With frequency coordination provided by Dave Bellamy of Burbank-based Soundtronics Wireless, the GRAMMY telecast braced itself for the operation of 50 RF channels within the cavernous Staples Center. Out of 28 wireless channels dedicated to the 23 musical acts that performed live, 12 were occupied by Shure.
"There are few shows I know of that have a capacity for this amount of RF usage going on at one time," noted GRAMMYs audio coordinator Michael Abbott, the point person in charge of all things sound-related this year. "Dave Bellamy and I talked about which mics we wanted to apply where on the show, and the thing about Shure is it's always my ace-in-the-hole. I know that because of the product design and engineering that I'm able to maximize more Shure mics out there than possibly any other."
Not to be overlooked or under-heard in this year's GRAMMY microphone milieu was Shure's venerable hardwired SM58, which found a place in front of Alison Krauss and Robert Plant (whose album Raising Sand won five awards before the night was out) and was the choice of Stevie Wonder. In addition, Sir Paul McCartney used a Beta 58 for his performance.
"We probably averaged 30 to 40 inputs per act," FOH music mixer Ron Reaves said, providing an insider's glimpse into the stage content arriving at his console. "In each case, a majority of the mics were hardwired. Vocals were still dominated by RF microphones, but in my opinion, we're starting to see a trend emerge on these shows where there's a little more wire than in the past. Maybe we're trying to condition ourselves to changing conditions within the spectrum, but clearly anything at this event that didn't have to be mobile was stuck on a wire."

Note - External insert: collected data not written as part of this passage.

Computed values

BaSrTc2O6 in P4/mmm by hybrid DFT (HSE06) → enthalpy of formation -2.27 eV atom⁻¹
Mg₂FeCo₃ in P6₃/mmc by DFT (PBE) → enthalpy of formation -0.02 eV atom⁻¹
LaScF₆ in Fm3̄m by DFT (r2SCAN) → enthalpy of formation -4.28 eV atom⁻¹
Rb₂InCrCl₆ in P2₁/c by r2SCAN+U → enthalpy of formation -1.68 eV atom⁻¹
Mn₄Ni₃Cu₃Be₂ in P6̄m2 by DFT (r2SCAN) → enthalpy of formation -0.18 eV atom⁻¹
Na₂LiBO₃ in P2₁/m by DFT (r2SCAN) → enthalpy of formation -2.22 eV atom⁻¹
Ti₆BiSb in Pmna by DFT (PBE) → enthalpy of formation -0.26 eV atom⁻¹
SrPtO3 in Cmcm by DFT (r2SCAN) → enthalpy of formation -1.72 eV atom⁻¹
K₂CuP in Cmcm by HSEsol → enthalpy of formation -0.39 eV atom⁻¹
La₃Te₂I₂ in R3̄m by r2SCAN+rVV10 → enthalpy of formation -1.75 eV atom⁻¹
KMn4NCl6 in Pma2 by r2SCAN+U → enthalpy of formation -1.45 eV atom⁻¹
EuH2B2O5 in P31m by DFT (r2SCAN) → enthalpy of formation -2.13 eV atom⁻¹
Mg₃MnTe₄ in Amm2 by r2SCAN+rVV10 → enthalpy of formation -0.86 eV atom⁻¹
ZrNbCo4 in F-43m by DFT (PBEsol) → enthalpy of formation -0.26 eV atom⁻¹
LaNi₂H₇ in Amm2 by DFT (r2SCAN) → enthalpy of formation -0.34 eV atom⁻¹
ScCr₂Te₄ in C2/m by DFT (PBE) → enthalpy of formation -0.51 eV atom⁻¹
KScTe₂ in R3̄m by DFT (PBE) → enthalpy of formation -1.26 eV atom⁻¹
LaAuGa in P6̄m2 by DFT (r2SCAN) → enthalpy of formation -0.87 eV atom⁻¹
LaZnSn in P6̄m2 by DFT (r2SCAN) → enthalpy of formation -0.72 eV atom⁻¹
Li₄Rh₂ZnPb in I4̄2d by DFT (r2SCAN) → enthalpy of formation -0.32 eV atom⁻¹
Mo₂ReB₂ in P4/mbm by DFT (PBE) → enthalpy of formation -0.33 eV atom⁻¹
silver tin diselenide (AgSnSe₂) in I4₁/amd by HSEsol → enthalpy of formation -0.31 eV atom⁻¹; vs experiment: AgSnSe2 (Fm-3m): formation enthalpy = -148 kJ/mol, or -0.383 eV/atom (298 K, EMF)
TiSiAs in I4/mmm by DFT (r2SCAN) → enthalpy of formation -0.58 eV atom⁻¹
TiCuGeAs in P4/nmm by r2SCAN+rVV10 → enthalpy of formation -0.48 eV atom⁻¹
TiIBr₂ in Cmcm by r2SCAN+U+rVV10 → enthalpy of formation -1.22 eV atom⁻¹
La2Au2InBi in Pmc21 by DFT (PBE) → enthalpy of formation -0.80 eV atom⁻¹
Li₂CeSi₂ in I4/mmm by DFT (PBE) → enthalpy of formation -0.46 eV atom⁻¹
Mg₅B₆O₁₄ in C2/c by PBE0 → enthalpy of formation -2.69 eV atom⁻¹
KLuHf2O6 in P21/m by DFT (PBE) → enthalpy of formation -3.15 eV atom⁻¹
GdTiSi in P4/nmm by DFT (r2SCAN) → enthalpy of formation -0.71 eV atom⁻¹
K₁₁LiMn₄O₁₆ in I4̄2m by r2SCAN+U → enthalpy of formation -1.83 eV atom⁻¹
NaFe₂O₃ in Cm by r2SCAN+U → enthalpy of formation -1.63 eV atom⁻¹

Reaves also noted, however, that “there were absolutely no RF failures that I was aware of. If there were any issues, from out front we didn't notice them. The performances went on without a problem. This job is just a joy. In spite of all the enormous logistics and grueling schedule, I had the pleasure of mixing for 23 of the hottest acts on the planet. This was a big moment for them, too. Nobody phones it in for the GRAMMYs."